The research, carried out between July and August this year among intermediaries that provide IMLA members with the majority of their mortgage business followed findings earlier in the year which showed many lenders saw little value for the substantial costs to consumers from mortgage regulation.
72 per cent of intermediaries felt mortgage regulation had brought no benefit to their customers; 60 per cent of brokers had seen their costs increase by more than 10 per cent due to regulation; and over 21 per cent claimed costs had increased by more than 20 per cent.
The research also highlighted the attitude of intermediaries to packaging, an area where some confusion still exists. The majority, 67 per cent, believed all packagers should be regulated.
Tim Dawson, chairman of IMLA, said: “It is becoming clear that despite the enormous time and costs incurred by lenders, intermediaries and customers, regulation has not achieved its main objectives.
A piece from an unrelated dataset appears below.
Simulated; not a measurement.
{"formula": "C18H17IO3", "space_group": "P2_1", "property": "spin–orbit splittings at the band edges", "method": {"name": "r²SCAN with spin–orbit coupling", "program": "dft", "known_error": "In our tests on 11 semiconductors with no atom heavier than tellurium, r²SCAN's split-off energies were typically 5% under the measured ones (in Carrier and Wei, arXiv:cond-mat/0403409), while its gaps are usually too narrow, and its spin splittings have had only one test against measurement (Sakano et al., arXiv:1205.3005)."}, "notes": ["The bands, and so the gap, were made self-consistent with spin–orbit coupling, with no atom moved.", "Coordinates of k are in the reciprocal axes of the conventional cell."], "caution": "The crystal's structure or ground state is in some doubt; see the notes after the results.", "structure": {"cell": {"a": 9.571, "b": 6.902, "c": 11.591, "beta": 92.21}, "sites": [["C", "2a", 0.0096, 0.005, 0.1281], ["C", "2a", 0.0172, 0.3462, 0.8011], ["C", "2a", 0.0349, 0.5048, 0.2655], ["C", "2a", 0.0625, 0.6761, 0.1905], ["C", "2a", 0.0596, 0.2351, 0.5338], ["C", "2a", 0.1157, 0.9983, 0.0506], ["C", "2a", 0.1149, 0, 0.6945], ["C", "2a", 0.1285, 0.3661, 0.7166], ["C", "2a", 0.1582, 0.1929, 0.6392], ["C", "2a", 0.1695, 0.6721, 0.1122], ["C", "2a", 0.1966, 0.831, 0.0432], ["C", "2a", 0.3105, 0.186, 0.6057], ["C", "2a", 0.3423, 0.1736, 0.4886], ["C", "2a", 0.4098, 0.6594, 0.4672], ["C", "2a", 0.4049, 0.1671, 0.2537], ["C", "2a", 0.4249, 0.1863, 0.6839], ["C", "2a", 0.4379, 0.6727, 0.3511], ["C", "2a", 0.4778, 0.1631, 0.4514], ["H", "2a", 0.0476, 0.7574, 0.4405], ["H", "2a", 0.0587, 0.3715, 0.2192], ["H", "2a", 0.0561, 0.6317, 0.8649], ["H", "2a", 0.0579, 0.1139, 0.4733], ["H", "2a", 0.1093, 0.5099, 0.34], ["H", "2a", 0.0942, 0.3651, 0.4902], ["H", "2a", 0.128, 0.8845, 0.6317], ["H", "2a", 0.135, 0.1214, -0.0047], ["H", "2a", 0.1859, 0.9663, 0.768], ["H", "2a", 0.2311, 0.541, 0.1039], ["H", "2a", 0.2799, 0.8241, 0.9825], ["H", "2a", 0.2578, 0.1752, 0.4243], ["H", "2a", 0.2702, 0.6053, 0.5798], ["H", "2a", 0.3352, 0.0418, 0.2589], ["H", "2a", 0.3445, 0.301, 0.2619], ["H", "2a", 0.3506, 0.6742, 0.2889], ["H", "2a", 0.4556, 0.1652, 0.1713], ["O", "2a", 0.1833, 0.5241, 0.7013], ["O", "2a", 0.2763, 0.6473, 0.4988], ["O", "2a", 0.4857, 0.6582, 0.6604], ["I", "2a", 0.406, 0.2123, 0.8647]], "relaxed_in": "r²SCAN+rVV10", "starting_structure": "a measured one from the Crystallography Open Database"}, "values": {"r²SCAN_gap_without_the_coupling_eV": 1.93, "r²SCAN_gap_with_the_coupling_eV": 1.92, "valence_top_at": "Γ", "conduction_bottom_at": "zone-boundary point k = (0.5, 0, −0.5)", "valence_spin_splitting_meV": 0, "valence_spin_splitting_coefficient_α_eV_Å": "under 0.05", "conduction_spin_splitting_meV": 0, "conduction_spin_splitting_coefficient_α_eV_Å": "under 0.05"}, "ground_state": {"method": "r²SCAN+rVV10", "program": "dft", "energy_above_hull_meV_per_atom": 193, "magnetic_order": "none"}, "notes_on_the_results": {"notes": ["Without the coupling, neither edge is a threefold level that lies clear of the other bands, so no split-off energy is given.", "Spins at the valence edge: the band's two branches lie within 1 meV of each other. Near Γ they have no splitting that is linear in k, or one with a coefficient under 0.05 eV Å. The fit gives about 0.005, which is too small to be resolved here.", "Spins at the conduction edge: the band's two branches lie within 1 meV of each other. Near the zone-boundary point k = (0.5, 0, −0.5) they have no splitting that is linear in k, or one with a coefficient under 0.05 eV Å. The fit gives about 0.010, which is too small to be resolved here.", "The remaining notes are on the crystal's structure and ground state.", "In our tests on crystals of molecules, so narrow a gap in r²SCAN+rVV10 was typically 25 to 40% narrower than HSE06's, which may itself be too narrow."]}, "run_times": {"this_property": ["r²SCAN single point, 2 runs (78 atoms): 10 s (18 k-points) and 41 s (48 k-points) on 16 vCPUs.", "r²SCAN single point with band energies, 3 runs (78 atoms, 18 k-points): from 16 s (bands at 22 k-points) to 78 s (bands at 60 k-points) on 16 vCPUs, summing to 2.0 min.", "r²SCAN+SOC single point with band energies (78 atoms, 18 k-points, with a search for the band edges over many further k-points): 7.7 min on 16 vCPUs (Intel Xeon).", "Together these used 2.8 vCPU-hours."]}}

“The research also found the majority of intermediaries would like to see regulation simplified with less paperwork involved. MCOB currently runs to 483 pages so we see this as being quite a challenge.”
“We believe the FSA should take the opportunity in 2006 to work closely with the industry’s professional bodies to review how the current regulatory framework can be simplified to deliver real benefits to the consumer in a cost-effective way,” he added.
Rob Clifford, managing director of Mortgageforce, said: “It’s hard to see any immediate consumer benefits and I’m not sure how they will be enhanced when consumer detriment in the industry is extremely rare.”